Korea Vet Is Longtime County Resident

RACHEL DICKERSON/MCDONALD COUNTY PRESS Wayne Johnson of Mill Creek is pictured at his farm. He is a veteran of the Korean War and a longtime resident of McDonald County.
RACHEL DICKERSON/MCDONALD COUNTY PRESS Wayne Johnson of Mill Creek is pictured at his farm. He is a veteran of the Korean War and a longtime resident of McDonald County.

Wayne Johnson of Mill Creek is a Korean War veteran, a farmer and a longtime resident of McDonald County.

He was born on a farm at Ginger Blue, the oldest of 15 children. He graduated from Noel High School in 1950 and went to Great Bend, Kan., where he worked for Western Light and Telephone Company on a water crew. While there, he was drafted into the Army in November 1952 and went to Korea.

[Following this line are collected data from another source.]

Relaxed structures: Pm-3m LaZn(111) on Fm-3m Au(111)

4 cells of LaZn(111) on 13 of Au(111), with [01-1] along [3-41]; the film is strained by −0.8% and −0.8% in the plane and +0.8% along its normal. The learned potential PET-MAD placed the film on the substrate, for up to three pairs of terminations. DFT then relaxed up to 6 Å on each side of the interface, with the rest of the substrate held and the rest of the film rigid, and the same atoms of each slab alone.

The interface (65 Au, 24 La and 24 Zn atoms), relaxed in r2SCAN+rVV10:
113
Lattice="-2.9074 10.0714 0 -7.2684 -7.5535 0 0 0 38.4" pbc="T T F"
Au -7.267 -5.878 7.491
Au -5.813 -3.36 7.491
Au -7.267 -0.842 7.491
Au -4.359 -0.842 7.491
Au -1.452 -0.842 7.491
Au -8.721 1.676 7.491
Au -5.813 1.676 7.491
Au -2.906 1.676 7.491
Au -7.267 4.194 7.491
Au -4.359 4.194 7.491
Au -1.452 4.194 7.491
Au -5.813 6.711 7.491
Au -2.906 6.711 7.491
Au -5.814 -5.04 9.919
Au -7.268 -2.522 9.919
Au -4.361 -2.522 9.919
Au -8.722 -0.004 9.919
Au -5.814 -0.004 9.919
Au -2.907 -0.004 9.919
Au -7.268 2.514 9.919
Au -4.361 2.514 9.919
Au -1.454 2.514 9.919
Au -5.814 5.032 9.919
Au -2.907 5.032 9.919
Au -4.361 7.549 9.919
Au -2.907 10.067 9.919
Au -7.268 -4.196 12.29
Au -4.361 -4.196 12.29
Au -8.722 -1.679 12.29
Au -5.815 -1.679 12.29
Au -2.907 -1.679 12.29
Au -7.268 0.839 12.29
Au -4.361 0.839 12.29
Au -1.454 0.839 12.29
Au -8.722 3.357 12.29
Au -5.815 3.357 12.29
Au -2.907 3.357 12.29
Au -4.361 5.875 12.29
Au -2.907 8.393 12.29
Au -4.356 -0.886 14.541
Au -5.743 -3.386 14.617
Au -5.905 1.528 14.604
Au -2.929 1.741 14.605
Au -1.419 4.182 14.586
Au -4.294 4.369 14.568
Au -7.365 -0.843 14.748
Au -1.425 -0.775 14.749
Au -7.184 4.176 14.706
Au -7.153 -5.861 14.765
Au -8.746 1.678 14.809
Au -5.784 6.789 14.768
Au -2.936 6.789 15.016
Au -5.373 3.133 16.707
Au -4.191 0.594 16.826
Au -7.271 -2.625 16.871
Au -1.467 1.145 16.956
Au -2.821 4.355 17.027
Au -5.452 -4.917 17.09
Au -4.492 -2.169 17.059
Au -3.179 8.485 17.337
Au -7.596 1.449 17.38
La -5.162 6.162 17.733
Au -5.818 -0.452 18.769
Au -1.076 3.226 18.831
La -8.712 -1.063 18.929
Au -6.73 3.759 18.938
Au -2.485 -0.727 18.99
La -6.716 -6.845 19.178
Zn -5.828 -3.318 19.24
La -3.996 2.294 19.289
Zn -7.048 1.401 20.368
Zn -3.725 5.124 20.765
Zn -2.054 0.742 21.081
La -4.817 -0.902 21.44
La -3.394 8.177 21.37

He was an infantryman on the front lines, living in bunkers and foxholes.

"We were hungry a lot of the time," he recalled. "We had a lot of C-rations, a lot of beans."

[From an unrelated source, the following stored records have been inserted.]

Relaxed structures from a DFT study of Cu on Mo's site in free-standing monolayer 2H-MoTe2

They can include metastable forms and reference structures, such as a clean host or a free molecule. Learned potentials proposed many of the starting structures, and made any amorphous part.

A slab (CuMo35Te72, charge -2, net moment 5 μB), relaxed in HSE06:
108
Lattice="21.0747 0 0 -10.5374 18.2512 0 0 0 20" pbc="T T F"
Te -8.549 17.103 8.008
Te -6.915 14.114 8.141
Te -5.143 17.182 8.142
Te 1.733 5.161 8.238
Te -3.452 14.16 8.244
Te 6.934 14.169 8.237
Te 3.441 2.04 8.313
Te 7.024 2.02 8.26
Te 10.553 2.029 8.289
Te 14.078 2.019 8.338
Te 15.827 5.05 8.338
Te -1.746 5.092 8.324
Te 5.246 5.083 8.276
Te 8.777 5.068 8.286
Te 12.306 5.063 8.303
Te -3.506 8.104 8.3
Te -0.007 8.129 8.312
Te 3.507 8.131 8.285
Te 7.021 8.114 8.268
Te 10.536 8.116 8.286
Te 14.057 8.098 8.289
Te -5.241 11.123 8.267
Te -1.736 11.142 8.274
Te 5.249 11.149 8.285
Te 1.753 11.156 8.277
Te 8.758 11.166 8.276
Te 12.299 11.158 8.26
Te 0.02 14.184 8.274
Te 3.494 14.192 8.312
Te 10.492 14.251 8.313
Te -1.716 17.229 8.266
Te 1.766 17.235 8.3
Te 5.254 17.217 8.323
Te 17.614 1.998 8.429
Te 0.038 2.022 8.478
Te 8.805 17.207 8.476
Mo -8.59 15.133 9.925
Mo -6.864 18.124 9.925
Mo 5.283 3.049 10.038
Mo -6.989 12.164 10.033
Mo 10.539 12.151 10.038
Mo -5.22 15.181 9.991
Mo -3.49 18.221 10.034
Mo 10.545 0 10.074
Mo 8.778 3.027 10.059
Mo 12.292 3.037 10.093
Mo 15.806 3.042 10.144
Mo 1.772 3.297 10.122
Mo -3.501 6.114 10.114
Mo 0.012 6.124 10.115
Mo 3.489 6.117 10.073
Mo 7.011 6.096 10.06
Mo 10.536 6.084 10.069
Mo 14.053 6.088 10.093
Mo -5.265 9.119 10.074
Mo -1.764 9.147 10.085
Mo 5.273 9.123 10.065
Mo 8.764 9.132 10.06
Mo 12.305 9.135 10.059
Mo 1.758 9.154 10.079
Mo -3.487 12.152 10.051
Mo 0.006 12.164 10.071
Mo 3.489 12.152 10.079
Mo 6.985 12.172 10.073
Mo 8.568 15.069 10.122
Mo -1.73 15.196 10.051
Mo 1.734 15.206 10.085
Mo 5.24 15.179 10.115
Mo 3.492 18.227 10.114
Mo -1.744 3.18 10.187
Mo 6.912 18.171 10.186
Cu 20.476 0.345 10.355
Te -8.942 17.33 11.485
Te 3.486 1.936 11.739
Te 10.604 14.264 11.739
Te 7.006 2.004 11.827
Te 5.256 5.056 11.835
Te 8.766 5.064 11.839
Te 10.535 8.128 11.838
Te -5.262 11.164 11.839
Te 8.787 11.171 11.836
Te 12.305 11.182 11.827
Te -6.976 14.205 11.827
Te -3.504 14.19 11.817
Te -5.253 17.19 11.826
Te -1.762 17.226 11.839
Te 10.519 2.026 11.862
Te 14.032 2.019 11.896
Te 17.576 2.02 11.922
Te 12.283 5.076 11.868
Te 15.805 5.09 11.896
Te -3.52 8.147 11.884
Te 3.522 8.136 11.858
Te 7.027 8.111 11.853
Te 14.042 8.128 11.862
Te 0.001 8.163 11.875
Te 5.253 11.133 11.857
Te -1.756 11.171 11.864
Te 1.746 11.16 11.875
Te -0.015 14.187 11.864
Te 3.468 14.169 11.875
Te 1.722 17.226 11.883
Te 0.049 2.242 11.992
Te -1.757 5.178 11.953
Te 1.781 5.2 11.97
Te 6.925 14.109 11.97
Te 8.621 17.087 11.992
Te 5.175 17.184 11.953

A slab (CuMo35Te72, charge -2, net moment 1 μB), relaxed in HSE06:
108
Lattice="21.0747 0 0 -10.5374 18.2512 0 0 0 20" pbc="T T F"
Te -8.554 17.123 8.04
Te 7.026 2.016 8.25
Te 1.729 5.12 8.229
Te -5.237 11.131 8.239
Te -1.732 11.141 8.248
Te 12.303 11.168 8.248
Te -6.933 14.136 8.164
Te -3.458 14.164 8.229
Te 0.021 14.179 8.249
Te 6.961 14.196 8.228
Te -5.158 17.192 8.159
Te -1.717 17.222 8.241
Te 3.476 2.024 8.282
Te 10.542 2.028 8.263
Te 14.057 2.021 8.309
Te -1.75 5.086 8.278
Te 5.248 5.074 8.266
Te 8.773 5.071 8.264
Te 12.298 5.069 8.277
Te 15.816 5.066 8.307
Te -3.506 8.111 8.267
Te -0.001 8.112 8.29
Te 3.512 8.116 8.266
Te 7.023 8.115 8.25
Te 10.533 8.123 8.263
Te 14.051 8.111 8.261
Te 1.761 11.148 8.25
Te 5.262 11.151 8.263
Te 8.767 11.177 8.265
Te 3.506 14.192 8.29
Te 10.521 14.248 8.287
Te 1.756 17.232 8.268
Te 5.238 17.219 8.272
Te 17.569 2.025 8.387
Te 0.006 1.946 8.513
Te 8.832 17.279 8.532
Mo 5.28 3.041 10.03
Mo 8.778 3.034 10.04
Mo 7.012 6.096 10.043
Mo 10.531 6.091 10.046
Mo -5.263 9.126 10.045
Mo 5.276 9.123 10.045
Mo 8.766 9.136 10.041
Mo 12.299 9.14 10.038
Mo -3.482 12.149 10.029
Mo -6.973 12.155 10.021
Mo 0.014 12.157 10.044
Mo 10.545 12.171 10.028
Mo -8.62 15.144 9.957
Mo -5.213 15.182 9.99
Mo -1.726 15.192 10.03
Mo -6.862 18.156 9.956
Mo -3.47 18.216 10.024
Mo 0.004 18.246 10.048
Mo 12.277 3.04 10.064
Mo 15.78 3.057 10.11
Mo 1.795 3.222 10.094
Mo -3.494 6.12 10.079
Mo -0.001 6.092 10.086
Mo 3.482 6.097 10.054
Mo 14.045 6.101 10.063
Mo -1.762 9.142 10.055
Mo 1.766 9.144 10.053
Mo 3.498 12.146 10.053
Mo 6.993 12.19 10.052
Mo 8.631 15.085 10.098
Mo 1.736 15.205 10.057
Mo 5.253 15.202 10.088
Mo 3.484 18.216 10.081
Mo -1.81 3.206 10.165
Mo 6.832 18.213 10.155
Cu 20.435 0.362 10.358
Te -8.847 17.289 11.529
Te 3.514 1.952 11.77
Te 7.018 2.005 11.812
Te 10.517 2.024 11.838
Te 5.258 5.056 11.82
Te 8.768 5.068 11.821
Te 12.281 5.08 11.838
Te 0.004 8.145 11.838
Te 3.522 8.123 11.834
Te 7.028 8.114 11.835
Te 10.535 8.13 11.82
Te 14.043 8.135 11.835
Te 5.262 11.14 11.834
Te -5.248 11.157 11.823
Te -1.747 11.163 11.837
Te 1.753 11.152 11.848
Te 8.787 11.178 11.816
Te 12.31 11.18 11.809
Te -6.961 14.185 11.813
Te -3.49 14.182 11.804
Te -0.006 14.18 11.837
Te 3.481 14.172 11.841
Te 10.604 14.248 11.767
Te -5.218 17.19 11.82
Te -1.746 17.217 11.826
Te 14.016 2.018 11.861
Te 17.523 2.047 11.905
Te -0.004 2.198 11.938
Te 1.761 5.148 11.929
Te 15.798 5.104 11.86
Te -1.77 5.185 11.939
Te -3.519 8.148 11.851
Te 6.953 14.15 11.933
Te 1.72 17.223 11.855
Te 5.161 17.189 11.944
Te 8.608 17.144 11.96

He spent two years in the Army and a little more than a year in Korea. He said it rained a lot there and snowed a lot in the wintertime. He was in Korea when the war ended. He got out of the Army in 1954.

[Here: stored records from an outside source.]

Relaxed surfaces of Hf2ScSb (I-4)

Miller indices refer to the conventional cell with roughly a = 11.3 Å, c = 5.7 Å. A slab's termination, or an adsorbate's site, needn't be the most stable one. Unless it was free, the lattice is the bulk crystal's, which may come from another functional.

A (121) slab (24 Hf, 12 Sb and 12 Sc atoms), relaxed in r2SCAN with the first 18 atoms held:
48
Lattice="8.4684 0 0 2.8852 11.3377 0 0 0 26.1926" pbc="T T F"
Hf 8.405 8.74 11.135
Sc 2.791 1.018 11.279
Sc 3.413 4.86 11.697
Hf 8.199 0.253 12.02
Sc 6.086 2.794 12.425
Hf 5.417 9.479 12.402
Hf 9.17 3.094 12.47
Sc 6.57 6.363 12.573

At that time, he spent three years building up a dairy herd at Mill Creek. He married his wife, Rebecca, in 1957. From that time on he milked cows for 33 years. Then he sold the milk cows and got into beef cattle and is still in that today. He has 50 head of cattle. At one time he had more than 100.

He and Rebecca have two daughters and a son, three grandchildren and one great-grandchild. They belong to Mill Creek Baptist Church, where he has been a member for 60 years.

The farm where they live was Rebecca's grandmother's farm. Johnson purchased it from her in 1967. It has been in the family since about 1920.

"People tell me I'm a workaholic. I've always liked to work. My passion is running a chainsaw. I tell people if I'm mad, sad or glad, I can run a chainsaw and feel better in 20 minutes."

He said, when he was young, his father got him up at 5:30 every morning to milk cows, and then, after school, he and his siblings went back to work on the farm again.

"We didn't mind the work. It was just part of growing up. I enjoyed those days myself. Families got together on the weekends when I was growing up. They don't do that now. We always made homemade ice cream on the weekends, went to see a Western movie, went swimming, rode horses, pitched horseshoes, went hunting."

Johnson observed how times have changed. He said, when he and his wife got married, they had meat, vegetables and eggs from the farm and she could buy her groceries for the week for $10.

"Now $10 won't get sugar and coffee," he said.

Johnson said he has no plans for retirement.